Date Awarded


Document Type


Degree Name

Doctor of Philosophy (Ph.D.)


Virginia Institute of Marine Science


L. Donnelson Wright


An aggregation model which allows specification of primary particle size, density, and fractal dimension for two different particle types was written. Three stickiness values are used, the stickiness of each particle type to itself and the stickiness between particle types. Aggregation mechanisms considered include differential settling and turbulent shear. The model is used in three forms. In its simplest form, it operates on a closed system with aggregates breaking up when their size approaches the Kolmogorov scale.
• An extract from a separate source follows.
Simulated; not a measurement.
{"formula": "Y3AgZn8", "space_group": "R3m", "property": "relaxed structure and formation energy", "method": {"name": "r²SCAN", "program": "dft", "known_error": "On alloys and other crystals with few anions or none in our tests, it missed measured formation enthalpies by 0.05 eV per atom and volumes by 1.5% on average. Its competing phases and elements may have used any of our builds. Put on one zero, their energies agreed within 0.13 meV per atom in nine of ten, but about one magnetic run in fifty ended in another state."}, "notes": ["A learned potential took the relaxation's first steps, and DFT finished it. No distortion of lower symmetry was looked for, except any that an order of spins or orbitals brings, so the crystal may be unstable against one.", "The hull is built from a list of measured and predicted phases of these elements, in the same method. Most of those were relaxed by a learned potential and then loosely by DFT, which in a few left the potential's cell as it was.", "In our tests the cohesive energies of 22 transition metals missed by 0.4 eV per atom on average, and a compound carries its elements' errors in proportion.", "The states at the Fermi level are averaged over about 0.1 eV.", "A label such as Y1 counts that element's sites, in the structure's order.", "The formation energy is relative to hcp Y (ferromagnetic in r²SCAN, unlike the real metal; the moments lower that metal by about 40 meV per Y atom), fcc Ag and hcp Zn.", "Our list of phases has no other structure of this formula, so none was compared."], "structure": {"cell": {"a": 5.317, "c": 26.419}, "sites": [["Y", "3a", 0, 0, 0], ["Y", "3a", 0, 0, 0.1267], ["Y", "3a", 0, 0, 0.5103], ["Ag", "3a", 0, 0, 0.6297], ["Zn", "3a", 0, 0, 0.3152], ["Zn", "3a", 0, 0, 0.8173], ["Zn", "9b", 0.1659, 0.8341, 0.399], ["Zn", "9b", 0.1662, 0.8338, 0.9]], "relaxed_in": "r²SCAN", "before_relaxation": {"source": "a calculated one from the Alexandria database", "space_group": "R3m", "cell": {"a": 5.386, "c": 26.542}, "sites": [["Y", "3a", 0, 0, 0], ["Y", "3a", 0, 0, 0.1261], ["Y", "3a", 0, 0, 0.5102], ["Ag", "3a", 0, 0, 0.6307], ["Zn", "3a", 0, 0, 0.3155], ["Zn", "3a", 0, 0, 0.8162], ["Zn", "9b", 0.1661, 0.8339, 0.3989], ["Zn", "9b", 0.166, 0.834, 0.8994]]}}, "values": {"formation_energy_eV_per_atom": -0.322, "energy_above_hull_meV_per_atom": 74, "cohesive_energy_eV_per_atom": 2.57, "band_gap_eV": 0.0, "states_at_fermi_level_per_eV_per_atom": 0.44, "unenhanced_sommerfeld_coefficient_mJ_per_K2_per_mol_of_atoms": 1.03, "density_g_per_cm3": 6.91, "volume_Å3_per_atom": 17.97, "magnetic_order": "none", "dimensions_of_bonding": 3, "is_polar": true, "nearest_neighbours_Å": {"Zn–Zn": 2.65, "Y–Zn": 3.05, "Ag–Zn": 3.11}, "neighbours": {"Y1": "12 Zn (3 at 3.05, 3 at 3.11 and 6 at 3.17 Å), 3 Ag at 3.22 Å and 1 Y at 3.35 Å", "Y2": "12 Zn (6 at 3.11, 3 at 3.13 and 3 at 3.21 Å) and 4 Y (3 at 3.34 and 1 at 3.35 Å)", "Y3": "12 Zn (6 at 3.05, 3 at 3.15 and 3 at 3.31 Å), 1 Ag at 3.15 Å and 3 Y at 3.34 Å", "Ag": "12 Zn (3 at 3.11, 3 at 3.12 and 6 at 3.14 Å) and 4 Y (1 at 3.15 and 3 at 3.22 Å)", "Zn1": "6 Zn (3 at 2.65 and 3 at 2.69 Å), 3 Y at 3.11 Å and 3 Ag at 3.11 Å [icosahedron]", "Zn2": "6 Zn (3 at 2.67 and 3 at 2.72 Å) and 6 Y (3 at 3.13 and 3 at 3.15 Å) [icosahedron]", "Zn3": "6 Zn at 2.65 to 2.72 Å, 5 Y (2 at 3.11, 2 at 3.17 and 1 at 3.31 Å) and 1 Ag at 3.12 Å [icosahedron]", "Zn4": "6 Zn (3 at 2.65 and 3 at 2.67 Å), 4 Y (3 at 3.05 and 1 at 3.21 Å) and 2 Ag at 3.14 Å [icosahedron]"}, "lowest_mixture_of_other_formulas": [{"formula": "YZn3", "space_group": "Pnma", "share_of_atoms": 0.75, "formation_energy_eV_per_atom": -0.407, "structure_is_from": "the Materials Project"}, {"formula": "Y2Ag4Zn3", "space_group": "Fmmm", "share_of_atoms": 0.188, "formation_energy_eV_per_atom": -0.333, "structure_is_from": "Alexandria"}, {"formula": "YZn2", "space_group": "Imma", "share_of_atoms": 0.062, "formation_energy_eV_per_atom": -0.453, "structure_is_by_analogy": true}], "energy_above_that_mixture_meV_per_atom": 74}, "notes_on_the_results": {"notes": ["No lower state came from starting with parallel or opposed spins."]}, "run_times": {"relaxation_and_ground_state": ["The learned potential PET-MAD, first guess at the structure, which DFT may not use (12 atoms): 14 s on 4 vCPUs (AMD EPYC).", "r²SCAN single point, 8 runs (12 atoms): from 11 s (196 k-points, light settings) to 25 s (196 k-points, spin-polarised, light settings) on 4 vCPUs (AMD EPYC), summing to 2.7 min.", "r²SCAN single point, 4 runs (24 atoms, spin-polarised, light settings): from 17 s (98 k-points) to 51 s (100 k-points) on 16 vCPUs, summing to 2.3 min.", "r²SCAN relaxation (12 atoms, 196 k-points, 6 steps): 12 s on 16 vCPUs (AMD EPYC).", "r²SCAN single point with band energies (12 atoms, 242 k-points, bands at 150 k-points): 16 s on 16 vCPUs (AMD EPYC).", "Together these used 56 vCPU-minutes."]}}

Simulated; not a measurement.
{"formula": "Zn2MoO4(TeO3)", "space_group": "P2_1", "property": "lattice thermal conductivity", "of": {"temperature_K": 600}, "method": {"name": "the phonons' Boltzmann equation with three-phonon, four-phonon and isotope scattering, and wave-like tunnelling between branches, on forces from r²SCAN", "program": "The DFT code, phono3py 4.13 and FourPhonon 1.3, with our own scripts for the force constants", "known_error": "In our tests near 300 K, some in PBEsol, crystals that were too anharmonic for this method or had imaginary modes came out at 0.3 to 4 times the measured value."}, "notes": ["An element's sites are numbered in the order in which the structure lists them.", "Wavevectors q are in the reciprocal axes of the conventional cell.", "The values leave out spin–orbit coupling.", "The remaining notes are on the crystal's structure and ground state.", "In a wide-gap oxide of Ti, V, Nb, Ta, Mo or W, the gap in r²SCAN is typically 0 to 15% below the measured edge of absorption, by our tests."], "caution": "Some of these results are doubtful; see the notes after them.", "structure": {"cell": {"a": 5.163, "b": 8.43, "c": 7.267, "beta": 99.53}, "sites": [["Zn", "2a", 0.0233, 0, 0.2616], ["Zn", "2a", 0.4476, 0.176, 0.9859], ["Mo", "2a", 0.4227, 0.67, 0.4832], ["Te", "2a", 0.0141, 0.8886, 0.8574], ["O", "2a", 0.1882, 0.346, 0.954], ["O", "2a", 0.2057, 0.6972, 0.8689], ["O", "2a", 0.2212, 0.5204, 0.5522], ["O", "2a", 0.2454, 0.8484, 0.4473], ["O", "2a", 0.2522, 0.9891, 0.0487], ["O", "2a", 0.2872, 0.1935, 0.3453], ["O", "2a", 0.4966, 0.1096, 0.7337]], "relaxed_in": "r²SCAN", "starting_structure": "a measured one from the Crystallography Open Database"}, "values": {"conductivity_W_per_m_K": null}, "ground_state": {"method": "r²SCAN", "program": "dft", "energy_above_hull_meV_per_atom": 0, "magnetic_order": "none"}, "notes_on_the_results": {"notes": ["The conductivity isn't settled, since at 600 K the calculated widths of its phonons are on average 9.6% of their frequencies, and we trust this perturbation theory only up to 8%. The fitted force constants give no imaginary phonon.", "The solution itself came to 1.02 W/(m K), as a mean over directions. That and the figures below may be far off, and count as no values. In our tests, crystals that were too anharmonic mostly came out at 0.4 to 0.9 times their measured conductivities, but CuI at 4 times. The force constants were fitted to the forces in 142 randomly displaced supercells, with Born charges found by perturbation theory with r²SCAN.", "By direction, the solution came to 1.14 W/(m K) along a, 0.97 along b and 0.97 along c.", "The heat capacity is 2.69 MJ/(m³ K). In displacements as large as classical thermal motion's, the cubic forces are 21% of the harmonic ones. The strongest bonds set that figure, which says little of a loosely held atom. Over all the modes, most of which carry little heat, the phonons' widths are on average 9.6% of their frequencies. Four-phonon collisions make 26% of the scattering of those that carry the heat.", "Half of the heat is carried by phonons below 37 cm⁻¹, and nine tenths below 267, in a spectrum that reaches 941 and whose widest gap runs from 551 to 662. Half is carried by free paths of over 6.8 nm, in modes that hold 0.48% of the heat capacity. Half is carried by phonons that are faster than 2.1 km/s, and half by those that live longer than 2.7 ps. These medians follow whichever modes still carry the heat, so more scattering can raise them.", "By frequency, in steps of 100 cm⁻¹ from zero, the shares of the heat are 83, 6, 2, 1, 0, 1, 0 and 2%, with 4% above 800. By branch, counted from the lowest at each wavevector, the first 6 carry 26, 26, 21, 3, 2 and 1%, and the other 60 together 20%.", "These are the 8 modes with the largest shares of the heat on this mesh of 315 wavevectors, each with its number of equivalent wavevectors, its frequency, speed and lifetime, and their joint share: branch 3 at q = (0, 0, 1/7), ×2, 29 cm⁻¹, 4.2 km/s, 7.9 ps, 3.9%; branch 3 at q = (1/9, 0, 0), ×2, 36 cm⁻¹, 4.6 km/s, 5.2 ps, 3.5%; branch 2 at q = (1/9, 0, 0), ×2, 17 cm⁻¹, 2.3 km/s, 17 ps, 2.9%; branch 1 at q = (0, 1/5, 0), ×2, 17 cm⁻¹, 2.2 km/s, 15 ps, 2.7%; branch 3 at q = (1/9, 1/5, 0), ×4, 45 cm⁻¹, 3.9 km/s, 2.7 ps, 2.3%; branch 1 at q = (1/9, 1/5, 0), ×4, 21 cm⁻¹, 2.0 km/s, 9.7 ps, 2.3%; branch 2 at q = (0, 1/5, 1/7), ×4, 23 cm⁻¹, 2.2 km/s, 7.5 ps, 2.1%; branch 1 at q = (0, 1/5, 1/7), ×4, 20 cm⁻¹, 1.9 km/s, 10 ps, 2.0%. The modes nearest Γ also stand for the longer waves that the mesh misses, so their shares, and those of the lowest frequencies, depend on the mesh. The four-phonon rates are sampled at random, so the lifetime and share of a mode that is scattered mostly that way can be far off.", "It would be 19% higher without four-phonon scattering, the same with one isotope of each element, and the same by relaxation times, which treat every collision as resisting the flow. Tunnelling between modes gives 53% of it, or 0.55 W/(m K), which is left out of the shares of the heat above. Our own correction for the longest sound waves, which phono3py's mesh samples poorly, gives 8% of the conductivity. In grains of 100 nm, whose walls scatter every phonon, it is 0.97 W/(m K), or 95% as much. Of the heat in those grains, tunnelling aside, half is carried below 40 cm⁻¹ and nine tenths below 303, and the lowest three branches carry 70%. With the bulk crystal's tunnelling, the conductivity within such a grain is 1.07 W/(m K) along a, 0.92 along b and 0.92 along c. Tunnelling isn't calculated again for the mean values without four-phonon scattering, with one isotope of each element and in grains, but is held at 0.55 W/(m K).", "By the fitted force constants, the lowest optical mode at Γ is 64 cm⁻¹, with 34% of its kinetic energy on O, 30% on Mo, 25% on Te and 11% on Zn; and the lowest mode of the waves that double the cell, at q = (0, 0, 1/2), is 42 cm⁻¹, moving the atoms mostly along a, with 48% of its kinetic energy on Te, 24% on O and 23% on Zn (19% on Zn2).", "At 600 K its phonons are strongly damped. Heat then also shifts their frequencies, which is left out, and can change the value by a third or more.", "A separate calculation of its harmonic spectrum, by frozen waves, found no imaginary mode at its own wavevectors."]}, "run_times": {"this_property": ["Drawing of randomly displaced supercells: 3 s on 4 vCPUs (Intel Xeon).", "r²SCAN single point, 134 runs: from 10 s (66 atoms, 6 k-points) to 46 s (110 atoms, 6 k-points) on 16 vCPUs (AMD EPYC), summing to 41 min.", "r²SCAN single point, 12 runs (66 atoms, 4 k-points): 24 to 28 s each on 4 vCPUs (AMD EPYC), summing to 5.3 min.", "r²SCAN DFPT permittivity and Born charges with their ground state (22 atoms, 36 k-points, further k-points of its own for the field's response): 42 s on 16 vCPUs (Intel Xeon).", "phono3py and FourPhonon, phonon Boltzmann transport with three-phonon scattering and randomly sampled four-phonon processes, after a fit of force constants to given forces (22 atoms, 315 three-phonon q-points): 18 min on 16 vCPUs (AMD EPYC).", "Together these used 16 vCPU-hours."]}}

If the system begins with two types of primary particles, larger aggregates have uniform composition. A second version of the model includes removal of aggregates by settling. In this mode, the stickiness parameters dominate aggregate characteristics. Stickiness between similar particles controls the ratio of the particle type, whereas interparticle stickiness controls the particle removal rate. In the third form, three aggregation models are connected by a Rouse type suspended sediment model. This version models aggregate dynamics in the water column. Comparison of model results with total suspended sediment data and particulate organic carbon data from a site near the Poquoson River suggests that organic and inorganic constituents of suspended sediment do not stick together well. The dissertation also describes a new type of aggregation device called the rotating oscillating grid turbulent aggregation chamber (ROGTAC). This device combines the advantages of two types of aggregation devices which are commonly used, the oscillating grid device and the rolling cylinder device. Oscillating grid turbulence generators are preferred for creating uniform isotropic turbulence. However, when particles more dense than the fluid are placed in them, the particles settle out. Rotating cylinder devices are effective at keeping particles in suspension. They do this by keeping the fluid in them in solid body rotation, but in this mode the fluid is not experiencing shear. ROGTAC places an oscillating grid in one end of a rotating cylinder. The hydrodynamic characteristics were investigated using laser Doppler velocimetry. Turbulent energy dissipation rates calculated from LDV data agreed well with energy input calculated by applying the quadratic drag law to the grid.